Directions: Using the text on testing conventions below, explain in one or two sentences why a test's name includes both what is being tested and the specific scenario.

Text provided:
————

Editing Development/Testing (section)

= Testing Conventions =

All duralex-* packages follow these conventions for test organization, naming, and execution.

== Directory structure ==

Tests mirror the <code>src/duralex/</code> structure:

<pre>
tests/
├── conftest.py                      # shared fixtures for this repo
├── data/                            # mirrors src/duralex/data/
│   ├── test_models.py
│   └── test_schema.py
├── temporal/                        # mirrors src/duralex/temporal/
│   └── test_temporal_version.py
├── store/                           # mirrors src/duralex/corpus/store/
│   ├── test_full_text_search_configuration.py
│   └── test_full_text_search_query_builder.py
├── integration/                     # tests requiring external services
│   └── test_postgres_document_store.py
└── fixtures/                        # real data files for tests
    ├── fr.legiarti000006436298.xml
    ├── fr.cetatext000046783006.xml
    └── 5fdcdddd994f0448aad44c0b.json
</pre>

No <code>__init__.py</code> in test directories. Use <code>--import-mode=importlib</code> instead.

== Test naming ==

Pattern: <code>test_{what}_{scenario}</code>

<syntaxhighlight lang="python">
# What is being tested + specific scenario
def test_resolve_legal_reference_article_of_code():
def test_resolve_legal_reference_empty_string():
def test_resolve_legal_reference_unknown_pattern():
def test_resolve_legal_reference_pourvoi_number():

def test_parse_legislation_article_basic_fields():
def test_parse_legislation_article_missing_content():
def test_parse_legislation_article_multiple_versions():

def test_sanitize_html_content_strips_script_tags():
def test_sanitize_html_content_preserves_table_structure():
def test_sanitize_html_content_empty_input():
</syntaxhighlight>

The test name alone must tell an auditor what is being verified, without reading the body.

== Test body structure ==

Each test follows a clear three-section structure. Sections are separated by blank lines, not comments.

————

Records shown:
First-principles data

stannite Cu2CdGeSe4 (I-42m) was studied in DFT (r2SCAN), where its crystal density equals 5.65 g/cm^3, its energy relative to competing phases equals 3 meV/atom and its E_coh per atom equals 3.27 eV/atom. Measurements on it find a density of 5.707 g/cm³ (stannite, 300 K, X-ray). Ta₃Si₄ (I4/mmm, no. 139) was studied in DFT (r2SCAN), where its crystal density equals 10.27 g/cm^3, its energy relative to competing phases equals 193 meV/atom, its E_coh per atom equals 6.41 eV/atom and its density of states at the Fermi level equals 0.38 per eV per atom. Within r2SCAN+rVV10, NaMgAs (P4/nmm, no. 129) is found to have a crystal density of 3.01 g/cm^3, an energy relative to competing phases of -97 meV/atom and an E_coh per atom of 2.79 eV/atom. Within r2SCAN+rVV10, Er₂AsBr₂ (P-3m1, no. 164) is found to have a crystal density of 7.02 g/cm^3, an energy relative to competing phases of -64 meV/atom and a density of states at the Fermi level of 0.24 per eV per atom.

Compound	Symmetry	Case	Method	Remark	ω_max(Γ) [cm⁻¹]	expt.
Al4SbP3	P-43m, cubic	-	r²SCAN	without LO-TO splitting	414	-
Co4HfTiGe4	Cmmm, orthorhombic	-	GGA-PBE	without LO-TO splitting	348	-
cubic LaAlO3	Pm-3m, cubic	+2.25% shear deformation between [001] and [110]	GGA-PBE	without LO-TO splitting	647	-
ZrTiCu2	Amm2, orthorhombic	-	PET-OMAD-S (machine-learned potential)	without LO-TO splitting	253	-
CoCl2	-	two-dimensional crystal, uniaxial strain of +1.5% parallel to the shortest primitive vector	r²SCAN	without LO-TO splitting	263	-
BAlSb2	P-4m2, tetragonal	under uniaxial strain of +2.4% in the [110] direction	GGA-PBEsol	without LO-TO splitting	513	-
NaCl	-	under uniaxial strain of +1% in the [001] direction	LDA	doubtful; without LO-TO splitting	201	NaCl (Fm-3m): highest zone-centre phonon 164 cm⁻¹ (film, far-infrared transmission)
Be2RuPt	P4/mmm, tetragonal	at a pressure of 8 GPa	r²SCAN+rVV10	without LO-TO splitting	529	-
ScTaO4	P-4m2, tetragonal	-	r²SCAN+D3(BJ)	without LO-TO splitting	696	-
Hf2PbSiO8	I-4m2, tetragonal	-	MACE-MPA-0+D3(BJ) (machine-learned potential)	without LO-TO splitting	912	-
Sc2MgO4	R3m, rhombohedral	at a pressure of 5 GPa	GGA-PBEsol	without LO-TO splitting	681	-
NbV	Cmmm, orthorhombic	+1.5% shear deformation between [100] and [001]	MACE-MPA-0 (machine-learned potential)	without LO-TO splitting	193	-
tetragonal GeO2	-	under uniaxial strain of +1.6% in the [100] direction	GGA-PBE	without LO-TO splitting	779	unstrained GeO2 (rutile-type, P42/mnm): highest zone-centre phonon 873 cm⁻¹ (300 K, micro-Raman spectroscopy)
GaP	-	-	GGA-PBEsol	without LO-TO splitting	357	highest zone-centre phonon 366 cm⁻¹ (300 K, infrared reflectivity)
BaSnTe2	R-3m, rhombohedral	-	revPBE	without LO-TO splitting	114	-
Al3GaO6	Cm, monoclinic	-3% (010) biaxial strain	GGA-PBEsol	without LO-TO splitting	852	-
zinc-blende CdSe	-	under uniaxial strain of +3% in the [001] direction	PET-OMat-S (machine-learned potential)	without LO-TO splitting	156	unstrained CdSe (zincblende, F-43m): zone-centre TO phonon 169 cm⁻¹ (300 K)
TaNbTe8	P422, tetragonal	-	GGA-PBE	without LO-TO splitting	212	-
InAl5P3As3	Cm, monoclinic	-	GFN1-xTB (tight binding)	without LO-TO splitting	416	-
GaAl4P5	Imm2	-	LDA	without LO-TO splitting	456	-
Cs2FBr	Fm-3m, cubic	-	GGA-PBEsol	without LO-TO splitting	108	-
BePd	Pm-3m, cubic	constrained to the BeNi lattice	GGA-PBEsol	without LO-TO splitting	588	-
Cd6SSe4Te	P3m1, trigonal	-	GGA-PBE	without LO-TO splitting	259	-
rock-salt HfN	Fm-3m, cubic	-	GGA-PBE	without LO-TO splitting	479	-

————

Exercise result: A test's name includes both because an auditor must be able to tell what is being verified from the name alone, without reading the body of the test.